Instructions to follow
Print the lines in the listing below that fall between the line with "Within r2SCAN, YNi5B2" and the line with "Lu8CoIn3 in P63mc", those two lines included, exactly as they stand and with nothing else.

Recorded data

>>>

Calculated properties

(112̄0) GaBN₂ surface (P3m1, trigonal), 8.6 Å thin film; PBEsol; ionization potential (IP): 5.21 eV
Tl2ZrBr6 (C2/m), (001) surface, 12.2 Å film; HSE12; ionization potential (IP): 7.51 eV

HSE06 hybrid DFT predicts that Pb1 Yb1 (110) (P4/mmm, No. 123) (5.0 Å thin film) has a work function of 2.81 eV. PET-OMat-S (machine-learned potential) gives ordered AlAs₀.₅Sb₀.₅ (R3̄m, No. 166) a formation energy of -0.07 eV/atom. r2SCAN meta-GGA predicts that W-site Hf in ditungsten boride (I4/mcm, No. 140) (1/16 substitution) has a lattice constant a of 5.584 Å, a lattice constant c of 4.783 Å, a mean distance from the doped site to its 15 nearest neighbours of 2.801 Å and a change in volume per atom of 1.335 %. GGA-PBEsol predicts that GdIn (R-3m) has a spin polarisation near the Fermi level of -62.94 % and a largest spin moment on one atom of 7.040 μB. HSE06 hybrid DFT predicts that O-site H (next to 1 In and 2 Ta) in wolframite indium tantalate (doped with 6.25% hydrogen) has a calculated widest gap near the Fermi level of 4.554 eV and a calculated gap between filled and empty levels of 0.000 eV. GGA-PBEsol gives Ag1 Y5 (P4/mmm, No. 123) a volume of 28.4 Å³/atom. GGA-PBEsol predicts that Fe1 La3 Mn1 O14 Sb3 (R3̄m, No. 166) has a volume of 13.2 Å³/atom. r2SCAN meta-GGA predicts that Ag1 Cu1 In2 Se4 (100) (I4̄2m, No. 121) (5.9 Å thin film) has a surface energy of 0.79 J/m2. AM05 predicts that Al6 Nb3 Pt2 W1 (R3m, No. 160) has a density of states within about 0.4 eV of the Fermi level of 0.412 states/eV per atom. PET-OMat-S+D3(BJ) (machine-learned potential) predicts that a neutral missing Rb atom (next to 1 Au and 5 Br) in Au1 Br3 Rb4 (Cmmm, No. 65) (supercell size: 32 atoms, reference: pure elements) has a formation energy of 2.69 eV. DFT-LDA predicts that the (11-20) surface of In5P4As (R-3m) (3.9 Å film) has a density of states within about 0.2 eV of the Fermi level of 0.292 states/eV per atom. GGA-PBEsol gives Pd1 Ti1 Zr1 (001) (P4/nmm, No. 129) (10.5 Å thin film) a calculated band gap of 0.00 eV. r2SCAN+rVV10 predicts that La2Ni2O5 (C2/c) has a largest spin moment on one atom of 1.591 μB. GGA-PBEsol predicts that Te-site Se (12-fold site) in Pd20 Te7 (R3̄, No. 148) (1/14 substitution) has a substitution energy of 0.69 eV. HSE06 hybrid DFT predicts that C4 Li1 N4 Na3 (Pm, No. 6) has a calculated band gap of 7.33 eV. HSE06 hybrid DFT gives a neutral missing F atom (4-fold site) in F6 Fr3 Lu1 (I4/m, No. 87) (supercell size: 30 atoms, reference: pure elements) (remark: doubtful: it includes the strain energy of another functional's geometry) a formation energy of 6.36 eV. r2SCAN meta-GGA gives Ga-site Si (site 2 of 3) in Fe6 Ga6 Sc1 (C2/m, No. 12) (1/12 substitution) a substitution energy of -0.08 eV. GGA-PBEsol predicts that Eu1 O6 Ta2 (P4/mmm, No. 123) has a lattice constant a of 3.926 Å and a lattice constant c of 7.926 Å. GGA-PBEsol gives cotunnite-type manganese(II) fluoride (remark: not the ground state) a formation energy of -2.16 eV/atom. Experiment gives MnF2 (P42/mnm) a formation enthalpy of -190 kcal/mol (298 K). rVV10 gives a neutral Cl-on-Ge antisite defect in Cl4 Ge1 Mn1 (C2/m, No. 12) (36 atoms/cell) (remark: doubtful: the cell isn't fully relaxed) a net spin moment of the cell of 27 μB and a largest spin moment on one atom of 4.441 μB. EAM (force field) predicts that the (100) surface of W3Mo (I4/mmm) (11.1 Å film) has a surface energy of 2.46 J/m2. PET-OMat-S (machine-learned potential) gives Mn2 Sb1 Ti1 (Fm3̄m, No. 225) a formation energy of -0.24 eV/atom. r2SCAN meta-GGA predicts that Al2 Ga3 In1 Rb4 (Cm, No. 8) has a formation energy of -0.16 eV/atom. r2SCAN meta-GGA gives Sb substituting for Cu (6-fold site) in Ti3Cu3O (Fd-3m) (1 in 12) a density of states within about 0.4 eV of the Fermi level of 0.842 states/eV per atom.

First-principles data

| Formula | Space group | System | Functional | Remark | Result |
|---|---|---|---|---|---|
| Lu₃Ni₆Si₂ | Im3̄m, cubic | - | DFT-r2SCAN | - | ρ 9.78 g/cc; energy above the lowest-energy combination of other phases -17 meV per atom; atomization energy per atom 5.25 eV/atom; D(EF) 0.27 per eV per atom |
| Ba₂SeS | R3̄m, rhombohedral | - | DFT-HSE06 | - | calculated direct gap Eg^dir 3.10 eV |
| MgGeP2 | I-42d | - | r2SCAN for the defects, against the other code's G0W0 band edges | - | p-type pinning level above the G0W0 valence band edge 0.77 eV; depth of the n-type pinning level below the G₀W₀ quasiparticle CBM 0.01 eV |
| WC-type RuB | - | neutral Ru vacancy | r2SCAN with the RPA's correction | - | Ru vacancy formation energy with RPA correction 3.85 eV |
| LaAsOS2 | P4/nmm | - | rev-vdW-DF2 | - | ρ 4.85 g/cc; energy above the lowest-energy combination of other phases 95 meV per atom |
| Bi3ScO6 | R-3 | - | r2SCANh | - | formation energy from the elements -1.84 eV/atom |
| ZnSe₂ | P4̄2₁m, tetragonal | - | DFT-r2SCAN | - | ρ 4.81 g/cc; energy above the lowest-energy combination of other phases 97 meV per atom; atomization energy per atom 2.65 eV/atom |
| HfSe₅ | Cmcm, orthorhombic | neutral Hf vacancy | r2SCAN+rVV10 | - | vacancy-induced Δμ_tot 0.38 μ_B |
| CaPdSn | Pnma, orthorhombic | - | DFT-r2SCAN | - | formation energy from the elements -0.84 eV/atom |
| Mg₃Pt₃Zn₂ | P6₃/mcm, hexagonal | - | DFT-r2SCAN | - | mean E_vac for a set of vacancies 0.91 eV |
| Pd3PtBi4 | Cm | (22-1) surface | DFT-r2SCAN | - | E_surf 0.65 J/m2 |
| Hf3CdC2 | P63/mmc | - | DFT-r2SCAN | - | net magnetic moment μ 0.00 μB/atom |
| PbTb5Te4 | I4/m | neutral Te vacancy, Te-rich | r2SCAN+rVV10 | - | formation energy 4.15 eV |
| (010) Mn₂Al₁₃ surface | P1̄, triclinic | - | DFT-r2SCAN | - | E_surf 1.06 J/m2 |
| Sr₂RuNbO₆ | P2₁/c, monoclinic | - | DFT-r2SCAN | - | net magnetic moment μ 0.10 μB/atom |
| Li7NbO6 | R3 | - | DFT-r2SCAN | - | energy change ΔE on sulphurisation with H₂S -0.78 eV per H₂S |
| Ba₅In₂I₂ | Cmce, orthorhombic | neutral I vacancy | r2SCAN+rVV10 | - | vacancy-induced Δμ_tot 0.00 μ_B |
| (0001) Rh₃Tl₂S₂ surface | R3̄m, rhombohedral | - | r2SCAN+rVV10 | - | E_surf 0.78 J/m2 |
| (001) MgGa₂SiAs₄ surface | I4̄2m, tetragonal | - | DFT-r2SCAN | - | E_surf 0.86 J/m2 |
| Ta₄Nb₇AsO₂₈F₄ | Cmm2, orthorhombic | - | DFT-HSE06 | - | mean atomic volume 11.9 Å³/atom |
| La₂MgMoO₆ | P1̄, triclinic | - | r2SCAN+U | - | modulus of elasticity in shear 65 GPa; modulus of elasticity in tension 172 GPa |
| PbIn₂₆N₂₇ | F4̄3m, cubic | - | r2SCANh | - | calculated bandgap energy 0.00 eV |
| Ba₇Sr₈CrO₁₆ | C2/m, monoclinic | - | r2SCAN0 | the magnetic order is undecided | maximum local magnetic moment 3.27 μ_B; net magnetization 0.08 T; lowest energy among non-FM spin configurations, referenced to FM 0.0 meV per magnetic atom |
| dolomite-type BaSn(BO₃)₂ | - | - | DFT-HSE06 | - | HSE06 Fermi surface complexity factor for electrons 1.1; me* (HSE06, lightest direction) 0.54 m₀; HSE06 electron effective mass along the heaviest direction 1.35 m₀; minimum vertical separation between the two lowest conduction bands near the CBM (HSE06) 2.14 eV; assured HSE06 conduction-band complexity factor 1.1; assured m*_DOS,e (HSE06) 0.70 m₀ |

Computed values

Within r2SCAN, YNi5B2 in Immm is found to have an elastic constant (C44) of 62.6 GPa, an elastic constant (C55) of 158 GPa and an elastic constant (C66) of 113 GPa.
NaInPaCl6 in P-31c was studied in r²SCAN+rVV10, where its nearest neighbours (Pa–Cl) equals 2.66 Å, its nearest neighbours (Na–Cl) equals 2.78 Å and its nearest neighbours (In–Cl) equals 3.12 Å.
Within r2SCAN, MnCo10B3 in Fm-3m is found to have a bulk modulus of 206 GPa.
Within r2SCAN, FeSc7Cl12 in R-3 is found to have a calculated least direct gap of 0.19 eV.
C12H20CoN10O6 in P-1 was studied in r²SCAN+rVV10, where its formation energy equals -0.32 eV per atom.
Within r²SCAN+U+rVV10, KCaNiCl6 in C2 is found to have a volume of 27.5 Å³ per atom.
YAgS2 in Pnma was studied in r2SCAN, where its formation energy equals -1.52 eV per atom.
SrCu2BSe4 in I-42m was studied in r2SCAN, where its volume equals 20.4 Å³ per atom.
Within r2SCAN, Sc2Rh4GaGe in P4/mmm (remark: elastically unstable) is found to have a density of 9.02 g/cm³.
Within HSE06, C7H6N4Zn in C2/c is found to have a calculated band gap of 5.19 eV.
Lu8CoIn3 in P63mc was studied in r2SCAN, where its magnetic moment equals 0.00 μB per atom.
Within r2SCAN, BaZrV2O8 in P-3m1 is found to have a mean Bader basin volume (Ba) of 25.0 Å³, a mean Bader basin volume (Zr) of 10.2 Å³, a mean Bader basin volume (V) of 7.7 Å³ and a mean Bader basin volume (O) of 17.8 Å³.
Fr2PoO3 in P-3 was studied in r²SCAN+rVV10, where its electron mass (in the ab plane) equals 0.92 m_e and its electron mass (along c) equals 1.6 m_e.
Within r2SCAN, Cu6ZnIn in P-6m2 is found to have an interband ε2 (0.5 eV) of 32, an interband ε2 (0.75 eV) of 18, an interband ε2 (1 eV) of 31, an interband ε2 (1.25 eV) of 26, an interband ε2 (1.5 eV) of 11 and an interband ε2 (2 eV) of 4.3.
Within r²SCAN+rVV10, BaBiS3 in P212121 is found to have a band centre from the valence band top (filled shells, S 3p) of -2.41 eV.
RbK2Hg2Br7 in I4/mmm was studied in r²SCAN+rVV10, where its mean Bader basin volume (Rb) equals 31.1 Å³, its mean Bader basin volume (K) equals 24.2 Å³, its mean Bader basin volume (Hg) equals 20.2 Å³ and its mean Bader basin volume (Br) equals 40.0 Å³.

Compound, Symmetry, Functional, Result
tetragonal GaSnS₂, "I4/mcm, #140", r2SCAN, interband ε2 (3 eV) 3.9; interband ε2 (5 eV) 11
tetragonal La₃Ru₂Au, "P4/mmm, #123", r2SCAN, colour CIELAB (L*) 79; colour CIELAB (a*) -1; colour CIELAB (b*) -1; colour CIELAB (C*) 1
monoclinic Ni₂ZrTe₃, "C2/m, #12", r2SCAN, nearest neighbours (Ni–Te) 2.53 Å; nearest neighbours (Zr–Te) 2.79 Å
orthorhombic Sr₂YCo₂GaO₇, "Ima2, #46", r2SCAN+U, mean Bader basin volume (Sr) 16.4 Å³; mean Bader basin volume (Y) 12.3 Å³; mean Bader basin volume (Co) 10.1 Å³; mean Bader basin volume (Ga) 9.5 Å³; mean Bader basin volume (O) 14.1 Å³
Rh2SbTe2, P63/mmc, r2SCAN+rVV10, reflectance (450 nm) 47 %; reflectance (550 nm) 52 %; reflectance (633 nm) 59 %; reflectance (650 nm) 61 %
monoclinic KBe₂ScF₈, "C2/m, #12", r2SCAN + spin-orbit coupling, valence spin splitting 0.00 meV; valence spin splitting coefficient α 0.00 eV Å; conduction spin splitting 0.00 meV; conduction spin splitting coefficient α 0.00 eV Å
La2TiIr4Ga3, P-4m2, r2SCAN, plasma frequency 2.66 eV; rms Fermi velocity 3.10 ×10⁵ m/s; resistivity times mean free path 22.5 ×10⁻¹⁶ Ω m²; lowest plasma frequency 1.99 eV; highest plasma frequency 2.94 eV; resistivity times mean free path along best axis 18.9 ×10⁻¹⁶ Ω m²
hexagonal Mo₂Fe₃Ni, "P6₃/mmc, #194", r2SCAN, plasma frequency 2.64 eV; rms Fermi velocity 1.78 ×10⁵ m/s; resistivity times mean free path 13.7 ×10⁻¹⁶ Ω m²; lowest plasma frequency 2.11 eV; highest plasma frequency 2.87 eV; resistivity times mean free path along best axis 12.0 ×10⁻¹⁶ Ω m²
tetragonal Y₄Ni₃Ga₁₆, "P4/mmm, #123", r2SCAN, states at the Fermi level per eV per atom of its element (Y 4d) 0.32; states at the Fermi level per eV per atom of its element (Ni 3d) 0.41; states at the Fermi level per eV per atom of its element (Ga 4s) 0.079; states at the Fermi level per eV per atom of its element (Ga 4p) 0.17
cubic CuCo₄GaSe₈, "F-43m, #216", r2SCAN, nearest neighbours (Co–Se) 2.36 Å; nearest neighbours (Cu–Se) 2.41 Å; nearest neighbours (Ga–Se) 2.42 Å
triclinic Li₈Fe₄O₁₁, "P1, #1", r2SCAN+U, mean Bader charge (Li) 0.90 e; mean Bader charge (Fe) 1.86 e; mean Bader charge (O) -1.33 e
Cu2CdO4, I41/amd, r2SCAN, energy above hull 76 meV/atom; cohesive energy 3.68 eV/atom; density 5.88 g/cm³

Computed values

formula & symmetry & system & functional & remark & result & experimental value \\
\hline
CdSnSeTe & P3m1 & - & r2SCAN meta-GGA & doubtful: it includes the strain energy of another functional's geometry & formation energy per atom -0.38 eV/atom & - \\
Cd$_5$S$_4$Se & I4/mmm & - & PET-OMat-S (machine-learned potential) & - & C$_{44}$ 31.72 GPa; Hill-averaged Poisson ratio 0.293; polycrystalline longitudinal sound velocity 4.345 km/s; transverse sound velocity v$_t$ of the polycrystalline aggregate 2.350 km/s; elastic-constant Debye temperature T$_D$ 281.0 K & - \\
Ga$_5$AlN$_6$ & P31m & +1.5% (0001) biaxial strain & PET-OMat-S+D3(BJ) (machine-learned potential) & - & mean atomic volume 11.6 Å³ per atom & - \\
MgZnO$_2$ & I4$_1$/amd & under uniaxial strain of +1% in the [100] direction & PET-OMAD-S (machine-learned potential) & - & mean atomic volume 9.6 Å³ per atom & - \\
SnPbSi$_2$O$_8$ & Pmmm & - & r²SCAN+rVV10 & doubtful: it includes the strain energy of another functional's geometry & formation energy per atom -2.07 eV/atom & - \\
rock-salt GeSe & Fm-3m & - & DFT (PBEsol) & - & G$_H$ 49.62 GPa; VRH-averaged elastic modulus E 119.2 GPa; C$_{11}$ 188.0 GPa; C$_{12}$ 5.77 GPa; C$_{44}$ 32.23 GPa; Hill-averaged Poisson ratio 0.201 & - \\
WMoO$_6$ & Fm-3m & - & rSCAN & doubtful & CBM effective mass 0.22 mₑ & - \\
MnBiSbTe$_4$ & - & 2D form, under an in-plane biaxial strain of +1.2% & PBE+U & - & electron affinity (EA) 4.20 eV & - \\
CsKI$_2$ & P-3m1 & - & DFT (PBE) & - & softest optical mode frequency at q = 0 (negative if unstable) 42.62 cm⁻¹; average electronic part of the relative permittivity 2.768; polarization-averaged long-wavelength refractive index 1.664; linear birefringence (e-ray index minus o-ray index) 0.018 & - \\
AlH$_3$ & R-3c & -1.6% (0001) biaxial strain & DFT (PBEsol) & - & CBM effective mass 0.32 mₑ & - \\
Cu$_3$GeO$_4$ & Cm & - & rev-vdW-DF2 & doubtful & unit-cell parameter a 5.415 angstrom; minimum first-shell distance around Ge 1.945 angstrom & - \\
NbRu$_3$O$_8$ & Cmmm & -2% (100) biaxial strain & DFT (PBE) & - & mean atomic volume 10.7 Å³ per atom & - \\
LaBrCl$_2$ & Pm & - & PBE0@PBE & - & calculated minimum direct energy gap 6.876 eV & - \\
Zr3HfO8 & P-4m2 & -2% biaxial strain in the (001) plane & DFT (PBEsol) & - & (001) out-of-plane strain 0.962 % & - \\
ZrTiSi2 & Cmmm & - & DFT (PBE) & - & formation energy per atom -0.51 eV/atom & - \\
GeO$_2$ & C222$_1$ & - & SevenNet-0 (machine-learned potential) & - & mean atomic volume 16.9 Å³ per atom & GeO2 (P42/mnm): volume = 9.26 Å³/atom (diffraction) \\
ZrGeO$_4$ & P2/c & - & rigid-ion Morse (force field) & - & softest optical mode frequency at q = 0 (negative if unstable) 95.78 cm⁻¹ & - \\
Li$_7$TaO$_6$ & R3 & - & LAK & - & calculated minimum direct energy gap 5.516 eV & - \\
SnGeSi & Imm2 & +3% uniaxial strain along [100], other dimensions held & DFT (PBEsol) & doubtful & near-Fermi-level density of states (DOS, window half-width ≈ 0.2 eV) 0.066 states/eV per atom & - \\
Ge$_3$Si$_2$C & Imm2 & - & DFT (PBE) & - & near-Fermi-level density of states (DOS, window half-width ≈ 0.2 eV) 0.084 states/eV per atom & - \\
Hf$_3$Ti$_5$N$_8$ & Pmmm & - & PET-OMAD-S (machine-learned potential) & without LO-TO splitting & top zone-centre optical mode 664 cm⁻¹ & - \\
InGaAlP$_3$ & P6$_3$mc & - & r2SCAN meta-GGA & - & bulk modulus B 80 GPa & - \\
Mg$_2$CdHg$_2$Te$_5$ & I-4m2 & -1.5% (110) biaxial strain & DFT-LDA & - & (110) out-of-plane strain 2.023 % & - \\
CuAu-I GaAlAs$_2$ & - & +2% biaxial (001) strain at constant perpendicular cell length & DFT (PBE) & - & calculated minimum direct energy gap 0.557 eV & - \\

<<<

Result of this task
Within r2SCAN, YNi5B2 in Immm is found to have an elastic constant (C44) of 62.6 GPa, an elastic constant (C55) of 158 GPa and an elastic constant (C66) of 113 GPa.
NaInPaCl6 in P-31c was studied in r²SCAN+rVV10, where its nearest neighbours (Pa–Cl) equals 2.66 Å, its nearest neighbours (Na–Cl) equals 2.78 Å and its nearest neighbours (In–Cl) equals 3.12 Å.
Within r2SCAN, MnCo10B3 in Fm-3m is found to have a bulk modulus of 206 GPa.
Within r2SCAN, FeSc7Cl12 in R-3 is found to have a calculated least direct gap of 0.19 eV.
C12H20CoN10O6 in P-1 was studied in r²SCAN+rVV10, where its formation energy equals -0.32 eV per atom.
Within r²SCAN+U+rVV10, KCaNiCl6 in C2 is found to have a volume of 27.5 Å³ per atom.
YAgS2 in Pnma was studied in r2SCAN, where its formation energy equals -1.52 eV per atom.
SrCu2BSe4 in I-42m was studied in r2SCAN, where its volume equals 20.4 Å³ per atom.
Within r2SCAN, Sc2Rh4GaGe in P4/mmm (remark: elastically unstable) is found to have a density of 9.02 g/cm³.
Within HSE06, C7H6N4Zn in C2/c is found to have a calculated band gap of 5.19 eV.
Lu8CoIn3 in P63mc was studied in r2SCAN, where its magnetic moment equals 0.00 μB per atom.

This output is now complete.